Thirdly, in order to represent the hand image robustly, we use depth edge detector with the multi-flash camera to obtain hand shape in complex background. Finally, we compare our approach with current well-known approaches with synthetic and real hand images in the experiments. The results shows that our approach is the best one.


1.1 Motivation

Numerous researchers and inventors dedicating to human computer  interface design are seeking for good interaction candidates, which directly and effortlessly transfer human ideas and intentions to the computer. Compared with other high DOF 3D input devices, hand gestures provide abundant degrees of freedom (DOF) and are natural and intuitive for communication. Hands are capable of performing  countless actions, such as pointing, grabbing, throwing, reaching, and pushing. Hands also play a very important role in interactions with objects and people. Hand gestures are used to express ideas, communicate with others, and show people's intentions and feelings. For example, we grasp objects we want to explore; we wave at familiar faces; we express happiness, and the satisfaction of achievement with "OK" or "Victory" gestures; we use the "Call me"  gesture (to bend three middle fingers and extend thumb and little finger) for keeping in touch. Gesture is a deeply rooted part of human communication. Such advantages make gesture the most remarkable candidate for interactive interfaces. Hand gesture is a potential input modality for the next generation 3D (or even higher) free-form input interfaces.

Visual sensing provides a passive and non-intrusive way for computers to acquire gesture input information. Visual modality is natural, untethered, and inexpensive. To make gesture interface widely applicable, we must explore how a vision system should be designed to model, detect, analyze and recognize gestures.
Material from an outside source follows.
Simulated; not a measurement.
{"material": "amorphous AlLaO₃ on GaN", "family": "amorphous insulators on GaN and silicon carbide", "design": {"channel": "GaN", "host": "Al", "guest": "La", "share": 0.5, "nitrogen": 0}, "what": "one cell of amorphous AlLaO₃", "formula": "Al21La21O63", "method": "Quenched from the melt with the learned potential PET-MAD, which also gave the vibrations, and relaxed with its cell in r²SCAN (our DFT code). The gap with vibrations is from one snapshot, so its difference from the gap at rest is noisy. A gap is at Γ. It passes over one filled level for every 20 anions, and up to as many empty ones that are spread over fewer than ten atoms. The optical permittivity is from r²SCAN in VASP.", "check_against_measurements": {"summary": "Barriers for holes were compared with 18 photoemission values from three groups, mostly of simple oxides on GaN. A change of insulator within one group's values was 0.63 eV off, against 1.03 eV for predicting no change, but among the metal oxides alone it was hardly better than predicting no change. Barriers for electrons failed the same check (1.6 eV off, no better than no change), and oxynitrides, the interface's own dipole and the other properties are unchecked.", "properties": {"barrier for holes": {"bar": "missed, with an error in a change of 0.63 eV, where 0.5 was allowed and predicting no change gives 1.03", "least_change_taken_as_resolved": "0.65 eV"}}, "failed": {"barrier for electrons": "an error in a change of 1.63 eV, against a bar of 0.50 and 1.60 for predicting no change"}}, "known_limit": "Against 12 measured cases on GaN and SiC, ten of this method's conduction edges were within about 0.8 eV, as often high as low. MgO's was about 3 eV too low, and that of an oxide of Al and Ti 1.5 eV too high. So a change in the barrier for electrons between insulators was no better than predicting none.", "caveats": ["By our own rule, a cell is partly crystallised if its cations' strongest Bragg peak is over half a perfect crystal's. Glassy ones have 0.15 to 0.4 of it, and some lie between.", "The hybrid's gaps of these glasses can miss those of real films by about 2 eV either way. Silica's is 9.9 eV against a measured 8.9 (Afanas'ev and Stesmans, 2000), and MgO's barriers on GaN are 2.3 eV for holes and 0.1 for electrons, against a measured 1.2 and 2.8 (Supardan and colleagues, 2019)."], "quench_ps": 13.8, "partly_crystallised": false, "density_g_cm3": 4.548, "optical_permittivity_zz": 3.309, "gap_ev": {"r2scan": 4.181, "hse06": 5.214, "dielectric_dependent_pbe0": 6.419, "dielectric_dependent_pbe0_with_vibrations": 6.128}, "cations": {"Al": {"anions_around": 4.0, "median_bond_angstrom": 1.769}, "La": {"anions_around": 6.381, "median_bond_angstrom": 2.48}}, "largest_force_left_ev_angstrom": 0.027, "structure_from_learned_potential": {"lattice_angstrom": [[11.769, 0.0, 0.0], [0.0, 11.769, 0.0], [0.0, 0.0, 11.769]], "sites_fractional": [["O", 0.5381, 0.4211, 0.8915], ["Al", 0.0869, 0.7463, 0.3027], ["La", 0.6273, 0.6845, 0.2011], ["La", 0.3375, 0.705, 0.0844], ["Al", 0.2653, 0.1292, 0.8641], ["Al", 0.8787, 0.2157, 0.0464], ["O", 0.0521, 0.9625, 0.1414], ["O", 0.5011, 0.3747, 0.1165], ["O", 0.5181, 0.6124, 0.025], ["O", 0.1519, 0.1579, 0.7669], ["O", 0.5312, 0.0507, 0.005], ["O", 0.0701, 0.6741, 0.434], ["La", 0.025, 0.8442, 0.5568], ["La", 0.6868, 0.7979, 0.6265], ["O", 0.2397, 0.1085, 0.3957], ["La", 0.2307, 0.0854, 0.5903], ["Al", 0.793, 0.8286, 0.3747], ["La", 0.4601, 0.3084, 0.7429], ["Al", 0.9013, 0.6322, 0.7273], ["Al", 0.7861, 0.7827, 0.9444], ["O", 0.0248, 0.9099, 0.7493], ["O", 0.3816, 0.6912, 0.5394], ["O", 0.5756, 0.0739, 0.4266], ["O", 0.5769, 0.957, 0.229], ["O", 0.3311, 0.2801, 0.5831], ["Al", 0.4629, 0.4744, 0.0129], ["La", 0.3278, 0.5666, 0.3689], ["O", 0.044, 0.041, 0.5297], ["O", 0.8391, 0.9112, 0.2571], ["La", 0.6445, 0.5959, 0.8673], ["O", 0.6432, 0.826, 0.4023], ["O", 0.0456, 0.6176, 0.6796], ["La", 0.731, 0.1092, 0.2772], ["O", 0.6824, 0.2518, 0.1597], ["O", 0.8992, 0.1704, 0.1881], ["La", 0.0291, 0.0914, 0.3155], ["O", 0.3136, 0.4872, 0.0135], ["Al", 0.5439, 0.9355, 0.3746], ["La", 0.4063, 0.2279, 0.3829], ["O", 0.7752, 0.1477, 0.9604], ["O", 0.8433, 0.1495, 0.6688], ["O", 0.476, 0.4854, 0.5043], ["O", 0.7119, 0.9598, 0.7381], ["La", 0.6039, 0.2271, 0.9791], ["Al", 0.6016, 0.4092, 0.4822], ["O", 0.3464, 0.2429, 0.9128], ["O", 0.3392, 0.0322, 0.7768], ["O", 0.4553, 0.6424, 0.2462], ["O", 0.1547, 0.1594, 0.1665], ["Al", 0.9189, 0.4265, 0.8929], ["La", 0.5303, 0.9555, 0.8333], ["O", 0.9883, 0.7319, 0.1873], ["O", 0.8622, 0.3671, 0.0188], ["O", 0.32, 0.3728, 0.2918], ["La", 0.1887, 0.5413, 0.8574], ["Al", 0.8306, 0.5857, 0.4658], ["O", 0.8392, 0.6643, 0.594], ["Al", 0.9347, 0.8695, 0.1444], ["La", 0.2636, 0.9524, 0.2712], ["O", 0.834, 0.7345, 0.8105], ["O", 0.9443, 0.4891, 0.4932], ["O", 0.1712, 0.3877, 0.7301], ["Al", 0.6208, 0.3771, 0.212], ["O", 0.2468, 0.7185, 0.9054], ["O", 0.4027, 0.8997, 0.4117], ["O", 0.5015, 0.8909, 0.6299], ["O", 0.8711, 0.8841, 0.0081], ["O", 0.196, 0.4918, 0.5144], ["O", 0.7041, 0.5008, 0.2008], ["O", 0.9953, 0.1482, 0.9762], ["Al", 0.0962, 0.0772, 0.056], ["La", 0.8937, 0.5478, 0.1341], ["Al", 0.0676, 0.5628, 0.5344], ["La", 0.8378, 0.3666, 0.6229], ["O", 0.9547, 0.3211, 0.7985], ["O", 0.3586, 0.4992, 0.6994], ["O", 0.2453, 0.8824, 0.6054], ["O", 0.8357, 0.5054, 0.7868], ["O", 0.6401, 0.7975, 0.9101], ["O", 0.6266, 0.31, 0.5959], ["O", 0.7785, 0.6613, 0.0375], ["O", 0.0132, 0.5251, 0.9523], ["O", 0.0222, 0.2626, 0.5881], ["Al", 0.3822, 0.8397, 0.5521], ["Al", 0.452, 0.5855, 0.6158], ["Al", 0.4753, 0.008, 0.1328], ["La", 0.1981, 0.8825, 0.8166], ["O", 0.0892, 0.8873, 0.3568], ["O", 0.8121, 0.6786, 0.35], ["O", 0.8557, 0.1548, 0.4344], ["O", 0.5715, 0.6323, 0.6904], ["O", 0.5838, 0.3379, 0.352], ["O", 0.2241, 0.7174, 0.2509], ["Al", 0.0747, 0.2771, 0.7281], ["Al", 0.2632, 0.4115, 0.6162], ["O", 0.5682, 0.1527, 0.7769], ["O", 0.7242, 0.4874, 0.4897], ["Al", 0.9401, 0.1406, 0.5564], ["La", 0.2959, 0.2876, 0.1166], ["La", 0.8842, 0.0322, 0.838], ["La", 0.6622, 0.1028, 0.6055], ["O", 0.4015, 0.1216, 0.2028], ["O", 0.3794, 0.8928, 0.1174], ["O", 0.8378, 0.8842, 0.5047], ["O", 0.203, 0.0347, 0.9617]]}, "structure_after_r2scan": {"lattice_angstrom": [[11.986, 0.1, -0.086], [0.1, 11.804, -0.058], [-0.086, -0.058, 11.593]], "sites_fractional": [["O", 0.5398, 0.4216, 0.8891], ["Al", 0.09, 0.746, 0.3006], ["La", 0.6255, 0.6796, 0.2052], ["La", 0.3406, 0.7022, 0.086], ["Al", 0.2722, 0.1358, 0.8644], ["Al", 0.8747, 0.2164, 0.0454], ["O", 0.0517, 0.967, 0.1371], ["O", 0.501, 0.3737, 0.1149], ["O", 0.5165, 0.6111, 0.025], ["O", 0.1601, 0.168, 0.7669], ["O", 0.5301, 0.0495, 0.0053], ["O", 0.0657, 0.6754, 0.4314], ["La", 0.0357, 0.845, 0.5589], ["La", 0.6875, 0.7947, 0.6288], ["O", 0.244, 0.1066, 0.3967], ["La", 0.2299, 0.0854, 0.591], ["Al", 0.7983, 0.8261, 0.3766], ["La", 0.4638, 0.3145, 0.7351], ["Al", 0.897, 0.6307, 0.728], ["Al", 0.7842, 0.7832, 0.9439], ["O", 0.0343, 0.9162, 0.7544], ["O", 0.3794, 0.6876, 0.5366], ["O", 0.574, 0.0731, 0.4303], ["O", 0.5738, 0.9537, 0.2291], ["O", 0.3276, 0.2819, 0.5817], ["Al", 0.4623, 0.4733, 0.0104], ["La", 0.3281, 0.563, 0.3677], ["O", 0.0449, 0.0425, 0.529], ["O", 0.8439, 0.9127, 0.2619], ["La", 0.6444, 0.5938, 0.8687], ["O", 0.6508, 0.8312, 0.4066], ["O", 0.0368, 0.6185, 0.6754], ["La", 0.7292, 0.1049, 0.2762], ["O", 0.6823, 0.2497, 0.1593], ["O", 0.8937, 0.1642, 0.1873], ["La", 0.0272, 0.0957, 0.3147], ["O", 0.3152, 0.4896, 0.0118], ["Al", 0.5452, 0.9345, 0.3771], ["La", 0.407, 0.2255, 0.3847], ["O", 0.7725, 0.1536, 0.9546], ["O", 0.8493, 0.1503, 0.6741], ["O", 0.4789, 0.4814, 0.5072], ["O", 0.7125, 0.962, 0.7347], ["La", 0.5993, 0.225, 0.9778], ["Al", 0.6034, 0.4068, 0.481], ["O", 0.3547, 0.2476, 0.9113], ["O", 0.3404, 0.0325, 0.7794], ["O", 0.4562, 0.6405, 0.2511], ["O", 0.1454, 0.1722, 0.1678], ["Al", 0.9214, 0.4279, 0.8996], ["La", 0.531, 0.9571, 0.8272], ["O", 0.9889, 0.7358, 0.1866], ["O", 0.8663, 0.3684, 0.0249], ["O", 0.3203, 0.3703, 0.2903], ["La", 0.1827, 0.544, 0.8608], ["Al", 0.8257, 0.5795, 0.4605], ["O", 0.8209, 0.6443, 0.5979], ["Al", 0.9362, 0.8739, 0.145], ["La", 0.2651, 0.9517, 0.2725], ["O", 0.8378, 0.7393, 0.8092], ["O", 0.9434, 0.4887, 0.4855], ["O", 0.1666, 0.395, 0.7265], ["Al", 0.6192, 0.3745, 0.2122], ["O", 0.2468, 0.7198, 0.9054], ["O", 0.4069, 0.8973, 0.412], ["O", 0.5008, 0.8797, 0.6329], ["O", 0.8654, 0.8857, 0.0101], ["O", 0.1917, 0.4925, 0.5095], ["O", 0.6999, 0.4976, 0.2008], ["O", 0.9888, 0.1469, 0.9734], ["Al", 0.0942, 0.0851, 0.0556], ["La", 0.8906, 0.5526, 0.1402], ["Al", 0.0633, 0.562, 0.5292], ["La", 0.841, 0.3718, 0.6234], ["O", 0.9604, 0.3277, 0.7997], ["O", 0.3548, 0.5004, 0.6973], ["O", 0.2496, 0.8825, 0.6068], ["O", 0.8361, 0.5071, 0.7952], ["O", 0.6417, 0.7969, 0.9012], ["O", 0.6323, 0.314, 0.5999], ["O", 0.7754, 0.6642, 0.0387], ["O", 0.0144, 0.5252, 0.962], ["O", 0.0191, 0.2634, 0.5865], ["Al", 0.3826, 0.8356, 0.5519], ["Al", 0.4498, 0.584, 0.6174], ["Al", 0.4722, 0.0055, 0.1314], ["La", 0.2038, 0.8897, 0.8251], ["O", 0.0972, 0.8869, 0.3547], ["O", 0.809, 0.6754, 0.3449], ["O", 0.8516, 0.1491, 0.4371], ["O", 0.5684, 0.629, 0.6922], ["O", 0.5796, 0.3326, 0.3514], ["O", 0.2234, 0.7084, 0.2496], ["Al", 0.0762, 0.282, 0.7271], ["Al", 0.2592, 0.414, 0.6147], ["O", 0.5636, 0.1521, 0.771], ["O", 0.7267, 0.4765, 0.4745], ["Al", 0.9404, 0.1402, 0.5588], ["La", 0.2956, 0.2859, 0.1137], ["La", 0.8821, 0.026, 0.8397], ["La", 0.6707, 0.1093, 0.6061], ["O", 0.3988, 0.1201, 0.202], ["O", 0.3773, 0.8926, 0.1134], ["O", 0.8486, 0.8683, 0.5114], ["O", 0.2078, 0.0511, 0.9677]]}, "run_times": ["r²SCAN and HSE06 on the channel's crystal in our DFT code (4 atoms): 11 s on 16 vCPUs (Intel Xeon).", "melt, quench and vibrations of the glass with PET-MAD, 6 runs (105 atoms): 854 to 948 s each on 4 vCPUs (Intel Xeon).", "r²SCAN relaxation of the glass in our DFT code, 6 runs (105 atoms): 147 to 746 s each on 16 vCPUs (AMD EPYC, Intel Xeon).", "levels of the glass in our DFT code, once with HSE06 and twice with dielectric-dependent PBE0, 6 runs (105 atoms): 318 to 396 s each on 16 vCPUs (AMD EPYC, Intel Xeon).", "melt and quench of the insulator on the channel with PET-MAD, 10 runs (287 atoms): 740 to 1,982 s each on 16 vCPUs (AMD EPYC, Intel Xeon).", "r²SCAN relaxation of the stack in our DFT code, 10 runs (377 atoms): 359 to 1,280 s each on 16 vCPUs (AMD EPYC, Intel Xeon)."]}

Visual modeling the hand manifold and estimating hand posture and pose is a vital task for gesture interpretation. The problem of exemplar-based posture and pose estimation, which is even beyond the scope of multi-classification task, is an unsolved problem. The core task is to learn the super nonlinear mapping between the hand configuration space and the image feature space, which is very difficult and challenging.

1.2 Introduction

In this research, we take an image retrieval approach based on analysis by synthesis method. The system diagram is shown in Figure 1. It utilizes a 3D realistic hand model and renders it from different viewpoints to generate synthetic hand images. A set of possible candidates is found by comparing the real hand image with the synthesis images. The ground truth labels of the retrieved matches are used as hand pose candidates. 

Figure 1. The system diagram for appearance-based hand posture recognition system

The hand is modeled as a 3D articulated object with 21 DOF of the joint angles (hand configuration) and 6 DOF of global rotation and translations. A hand pose is defined by a hand configuration augmented by the 3 DOF global rotation parameters. The main problem of analysis by synthesis is the complexity in such a high dimension space. The size of the synthesis database grows exponentially with respect to the parameter's accuracy. Even though the articulation of the hand is highly constrained, the complexity is still intractable for both database processing and image retrieval. 

We formulate hand pose reconstruction as a nonlinear manifold representation problem. Next, we present ISOSOM algorithm and the hierarchical version (H-ISOSOM) and learn the complex, high dimensional manifold with the proposed ISOSOM algorithm.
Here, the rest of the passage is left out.